So the previous owner gave me a CD R1100GS Service Manual is this the same for the RT?-- for the most part "yes", but look closely at the CD content as it might also have the RT info (mine does)

 

Oil Change ???

What brand and weight seem to be preferred for the R1100RT? I'll use synthetic.-- brand is kind of personal thing but the weight recommendation is in your riders manual (probably 20w50 for conventional & 15w50 for synthetic.

 

4 quarts ?-- buy 4 quarts but it will take just under that (don't overfill).

 

Oil filter? Brand and number? --Depends, BMW filter is correct by-pass valve pressure, some others will work (check the "archive for R-bike maintenance part data" at top of page in this oilheads forum for alternates)

 

Crush washers?

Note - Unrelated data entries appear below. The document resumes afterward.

{"formula": "C2Ga2MnTa3", "sg": "P3m1, #156", "xc": "DFT-r2SCAN", "electron occupation of the 4p subshell per gallium atom": 2.3, "band center ε_4p − EF of occupied Ga states [eV]": -3.58, "electron occupation of the 2p subshell per carbon atom": 3.3, "band center ε_2p − EF of occupied C states [eV]": -5.25}
{"formula": "As4La2Rh3V", "sg": "P-4m2, #115", "xc": "DFT-r2SCAN", "electron occupation of the 5d subshell per lanthanum atom": 2.1, "band center ε_5d − EF of occupied La states [eV]": -2.75, "electron occupation of the 4f subshell per lanthanum atom": 0.2, "band center ε_4f − EF of occupied La states [eV]": -1.79, "electron occupation of the 3d subshell per vanadium atom": 3.9, "band center ε_3d − EF of occupied V states [eV]": -1.49}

Within r2SCAN, Au1 La3 Ru1 in Pnma, no. 62 is found to have a first-neighbor distance r(La–Ru) of 2.49 angstrom and a first-neighbor distance r(La–Au) of 3.16 angstrom.
Within r2SCAN, Ag1 Co5 S8 in F-43m, no. 216 is found to have a first-neighbor distance r(Co–S) of 2.22 angstrom and a first-neighbor distance r(Ag–S) of 2.38 angstrom.
La6 Mn1 Sb2 in P-62m, no. 189 was studied in r²SCAN+rVV10, where its first-neighbor distance r(La–Mn) equals 3.10 angstrom and its first-neighbor distance r(La–Sb) equals 3.34 angstrom.
Within r²SCAN+U+rVV10, Cl8 K3 Na3 V1 in R-3m, no. 166 is found to have a first-neighbor distance r(V–Cl) of 2.54 angstrom, a first-neighbor distance r(Na–Cl) of 2.79 angstrom and a first-neighbor distance r(K–Cl) of 3.05 angstrom.
Na2NiSnF8 in Cmmm was studied in r²SCAN+U, where its first-neighbor distance r(Ni–F) equals 1.89 angstrom, its first-neighbor distance r(Sn–F) equals 1.96 angstrom and its first-neighbor distance r(Na–F) equals 2.18 angstrom.
Al1 Ta1 in P2_1/m, no. 11 was studied in r2SCAN, where its first-neighbor distance r(Ta–Al) equals 2.70 angstrom.
Within r²SCAN+rVV10, As2 Au2 Ba1 Eu1 in P-3m1, no. 164 is found to have a first-neighbor distance r(Au–As) of 2.60 angstrom, a first-neighbor distance r(Eu–Au) of 3.24 angstrom and a first-neighbor distance r(Ba–As) of 3.45 angstrom.
Cu1 Ga5 Te8 in C2, no. 5 was studied in r²SCAN+rVV10, where its first-neighbor distance r(Cu–Te) equals 2.56 angstrom and its first-neighbor distance r(Ga–Te) equals 2.59 angstrom.
Au3 Cu4 in I4/mmm, no. 139 was studied in r2SCAN, where its Cu–Cu nearest-neighbor distance equals 2.49 angstrom and its first-neighbor distance r(Cu–Au) equals 2.65 angstrom.
Within r²SCAN+rVV10, Sc4MgSb5 in Immm is found to have a first-neighbor distance r(Sc–Sb) of 2.91 angstrom and a first-neighbor distance r(Mg–Sb) of 2.93 angstrom.
Ag(NH3)2F·2NH3 in Pnna, no. 52 was studied in r²SCAN+rVV10, where its first-neighbor distance r(N–H) equals 1.01 angstrom, its first-neighbor distance r(H–F) equals 1.84 angstrom and its first-neighbor distance r(Ag–N) equals 2.09 angstrom.
Cr1 K2 Li1 Se4 in Fddd, no. 70 was studied in r²SCAN+rVV10, where its first-neighbor distance r(Cr–Se) equals 2.26 angstrom, its first-neighbor distance r(Li–Se) equals 2.51 angstrom and its first-neighbor distance r(K–Se) equals 3.36 angstrom.
Within r²SCAN+U+rVV10, Cl6 Sn1 V1 in P-31c, no. 163 is found to have a first-neighbor distance r(Sn–Cl) of 2.47 angstrom and a first-neighbor distance r(V–Cl) of 2.47 angstrom.
Within r2SCAN, Pr1 Sc1 Si1 in I4/mmm, no. 139 is found to have a first-neighbor distance r(Sc–Si) of 2.89 angstrom and a first-neighbor distance r(Pr–Si) of 3.19 angstrom.
Cl4 Co1 Hg1 in P-42c, no. 112 was studied in r²SCAN+U+rVV10, where its first-neighbor distance r(Co–Cl) equals 2.28 angstrom and its first-neighbor distance r(Hg–Cl) equals 2.51 angstrom.
LaY2In3 in P4/mmm was studied in r2SCAN, where its first-neighbor distance r(Y–In) equals 3.25 angstrom and its first-neighbor distance r(La–In) equals 3.43 angstrom.
Within r²SCAN+U, Cs1 O5 P1 V1 in P2_12_12_1, no. 19 is found to have a first-neighbor distance r(P–O) of 1.52 angstrom, a first-neighbor distance r(V–O) of 1.60 angstrom and a first-neighbor distance r(Cs–O) of 3.08 angstrom.
Pd15AuIn4 in P4/mmm was studied in r2SCAN, where its first-neighbor distance r(Pd–Au) equals 2.80 angstrom, its Pd–Pd nearest-neighbor distance equals 2.80 angstrom and its first-neighbor distance r(Pd–In) equals 2.81 angstrom.
Zr6ZnGa in P4/mmm was studied in r2SCAN, where its first-neighbor distance r(Zr–Ga) equals 3.07 angstrom, its first-neighbor distance r(Zr–Zn) equals 3.07 angstrom and its Zr–Zr nearest-neighbor distance equals 3.07 angstrom.
Within r²SCAN+rVV10, NaCa2Cl5 in Cmcm is found to have a first-neighbor distance r(Ca–Cl) of 2.65 angstrom and a first-neighbor distance r(Na–Cl) of 2.70 angstrom.
Within r2SCAN, Mn4 S8 Zn1 in R-3m, no. 166 is found to have a first-neighbor distance r(Mn–S) of 2.36 angstrom and a first-neighbor distance r(Zn–S) of 2.50 angstrom.
Within r2SCAN, YZnGa in P-6m2 is found to have a first-neighbor distance r(Zn–Ga) of 2.51 angstrom and a first-neighbor distance r(Y–Ga) of 3.11 angstrom.
YMg4Zn in Pmma was studied in r2SCAN, where its first-neighbor distance r(Mg–Zn) equals 2.66 angstrom, its first-neighbor distance r(Y–Zn) equals 2.96 angstrom and its Mg–Mg nearest-neighbor distance equals 3.03 angstrom.
Within r²SCAN+rVV10, Ba2 S1 Te1 in P4/mmm, no. 123 is found to have a first-neighbor distance r(Ba–S) of 3.37 angstrom and a first-neighbor distance r(Ba–Te) of 3.37 angstrom.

What different sizes will I need for the bike and should they aluminum, copper, brass, etc.?--Depends on the location so source the proper size & material for what you are working on.

 

Do you get most of your parts from Beemerboneyard or some at the local auto parts store? --You can from BeemerBoneyard, or from your local BMW dealer, or if you know exactly what you are looking for you can source on-line or at local auto parts store.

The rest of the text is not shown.